One benefit of ETF/CEF stocks is that you can select how dividend income is taxed. Want a high yield, but taxable dividend? There are ETF/CEF stocks that do it. Want a lower yield, but tax-free dividend? Again, there are ETF/CEF stocks that can do that. Like mutual funds and ice cream, ETFs come in an enormous variety of flavors. You can buy ETF stocks that focus on such sectors as healthcare, energy/resources, biotech, utilities, emerging markets, mortgage backed securities, specific countries, US municipalities, etc. To borrow the old Burger King ad slogan: Have it your way.

ETF/CEF stocks *seem* pretty damn awesome in theory, but how have they been in practice? Based on my journey so far, it’s been a mixed bag. On the positive side, I get yields that are higher (sometimes *much* higher) than what corporate stock dividends typically offer and totally blow away CDs (What? Lock up my money for 6-12 months just to eke out a wretched 1% annual yield? Yeah, right.).

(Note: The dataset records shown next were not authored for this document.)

# A fitted model's guesses (not first-principles results)

crystal; symmetry; system; functional; remark; result
P63/mmc MoS2(0001) on Fm-3m GeTe(110); -; -; ML-r2SCAN+rVV10 with HSE06 band edges; -; valence offset (film less substrate) -1.0 eV
monolayer GaSe on AuAl2(111); -; -; ML-r2SCAN+rVV10; -; unrelaxed work of separation 0.3 J/m²
amorphous (P2O5)0.486(Ta2O5)0.383(TiO2)0.131; -; -; ML-r2SCAN+rVV10; a learned potential made the glass; formation energy -2.7 eV/atom
rubidium neptunium plutonium telluride Rb2NpPuTe4; P2/m, no. 10; -; ML-hybrid DFT (HSE06); -; electronic permittivity 6.0
CaGe2RhO6; P1, no. 1; -; ML-hybrid DFT (HSE06); -; electronic permittivity 4.1
Fm-3m NaBr(100) on Ia-3 AgSbF6(110); -; -; ML-r2SCAN+rVV10 with HSE06 band edges; -; valence offset (film less substrate) 1.2 eV
Be2(BO3)(NO3); P1; -; ML-DFT (r2SCAN); -; bulk modulus 55 GPa
amorphous Si38Sb20Te42 (at.%); -; -; ML-hybrid DFT (HSE06); a learned potential made the glass; estimated gap without tail states 1.5 eV
LiCa2Mg2AlN4; P-1, no. 2; -; ML-DFT (r2SCAN); -; electronic permittivity by r2SCAN 4.9
NaVP2Se6; C2; (130) surface; ML-r2SCAN+rVV10; -; ionization energy 5.5 eV
intermetallic Pt2CoSn; Imm2, no. 44; pair of Co_Pt and Pt_Co antisite defects, charge: 0; ML-DFT (r2SCAN); -; energy to exchange two nearby atoms 0.2 eV
amorphous (SiO2)0.49(Al2O3)0.224(B2O3)0.136(GeO2)0.15; -; -; ML-r2SCAN+rVV10; a learned potential made the glass; density 2.6 g/cm³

Sc₄ZnAg₂Te₂Se₆ — ML-estimated forbidden gap: 0.80 eV
CrCo₂O₅ — ML-estimated forbidden gap: 1.78 eV
SrSbTe₂F — ML-estimated forbidden gap: 0.75 eV
BaCdGeSe₄ — ML-estimated forbidden gap: 2.52 eV
Cr₂CsLuO₈ — ML-estimated forbidden gap: 2.54 eV
CuCr₀.₉In₀.₁O₂ — ML-estimated forbidden gap: 2.18 eV
Ge₀.₄Sn₀.₆S — ML-estimated forbidden gap: 0.92 eV
K0.9Na0.1TbZnTe3 — ML-estimated forbidden gap: 1.17 eV
Cu₆PO₅Cl — ML-estimated forbidden gap: 2.32 eV
LaVCl5O16 — ML-estimated forbidden gap: 4.29 eV
Lu(KSe)₃ — ML-estimated forbidden gap: 2.63 eV
InSb2Se4F — ML-estimated forbidden gap: 1.07 eV
Ba2SrCs2(SeO)2 — ML-estimated forbidden gap: 3.08 eV
BiOBr0.28I0.72 — ML-estimated forbidden gap: 1.71 eV
Sr₂Ni₀.₈₅Zn₀.₁₅SeO₆ — ML-estimated forbidden gap: 3.82 eV
Lu₁.₅Yb₀.₅Ti₂O₇ — ML-estimated forbidden gap: 3.18 eV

an ML model of a learned potential gives non-crystalline silicon tantalum magnesium oxynitride (Si0.43Ta0.39Mg0.18O1.159N0.571) a mass density (ρ) of 5.12 g/cm3.
ML-r2SCAN+rVV10 with HSE06 band edges predicts that the TiTe2–1L-PtSe2 interface (remark: this method failed a lab check) has a barrier height ΦBn of 0.89 eV.
ML-r2SCAN+rVV10 gives bilayer Co3Te4 (remark: this method failed a lab check) an interfacial work of separation of 0.558 J/m^2.
ML-DFT-HSE06 gives NaFeTi2O6 (sodium iron titanium oxide) (C2/c) an estimated band gap of 3.94 eV.
ML-DFT-r2SCAN gives intermetallic Pu2Rh2Zn (Immm) an E_f of -0.63 eV atom⁻¹.
ML-DFT-r2SCAN predicts that a neutral S vacancy defect in Ag2S5Se4Sr3ThY2 (C2/m) (S-rich) has a defect formation energy of 3.76 eV.
ML-r2SCAN with hybrid band edges gives 1L-WSe2 covered by a-Si0.7Y0.3O1.85 (remark: a learned potential made the glass; this method failed a lab check) a conduction band offset of Si0.7Y0.3O1.85 with respect to WSe2 of 2.00 eV.
ML-r2SCAN+D3 gives amorphous Ge32Te60Se8 (remark: a learned potential made the glass) an energy of formation of 0.04 eV atom⁻¹.
ML-DFT-r2SCAN predicts that AlMoO6Sb(0001) surface (P-31c) (from the bulk band edges) has an ionization energy of 6.53 eV.
ML-r2SCAN+rVV10 with HSE06 band edges gives Mg vacancy in Mg3TeSe2 (Cc) (remark: further charges may be stable) a transition level ε(-/0) measured from the VBM of 1.32 eV.
ML-r2SCAN+rVV10 gives a rhombohedral CuAlO2 (01-12)/cubic SrF2 (111) junction (remark: this method failed a lab check) a separation work of 0.80 J/m^2.
ML-r2SCAN with HSE06's shift gives non-crystalline Zr0.87Zn0.13O1.87 (remark: a learned potential made the glass; this method failed a lab check) an estimated E_Tauc of 5.07 eV.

On the negative side, dividend cuts have reduced my dividend payouts, so it’s been a six steps forward, two steps back experience. If not for the cuts, I would be earning more than $600/month now. And it has been something of a challenge just to break $400/month (which I finally did late last year). Still, even with the dividend cuts I’m still holding on to most of my stocks (I’ve only sold one stock due to severe dividend cuts) and just let the (now diminished) dividends from other positions continue to roll in every month.

However, the ETF/CEF stocks I hold aren’t without risk. Most are heavily leveraged, which means that the fund’s earnings are magnified (hence the larger yields), but losses are also magnified as well (yikes!). So far so good, but I realize that a severe drop in the stocks’ prices and slashed dividends are a very real possibility. It has taken time for me to learn this, but one way to mitigate the damage of dividend cuts is to diversify. A cut to a dividend that makes up just 5% of one’s dividend income is far less damaging then when the dividend makes up 30% of one’s dividend income.

Over the past few years, I’ve made my share of investing mistakes, and my methodology has evolved over time (more selective of positions, diversification to minimize risks, self-restraint, and more tax-free investing).

My journey in building dividend income from ETF/CEF investments has been fascinating, educational, and monetarily rewarding and I look forward to what your views are about my general approach to investing.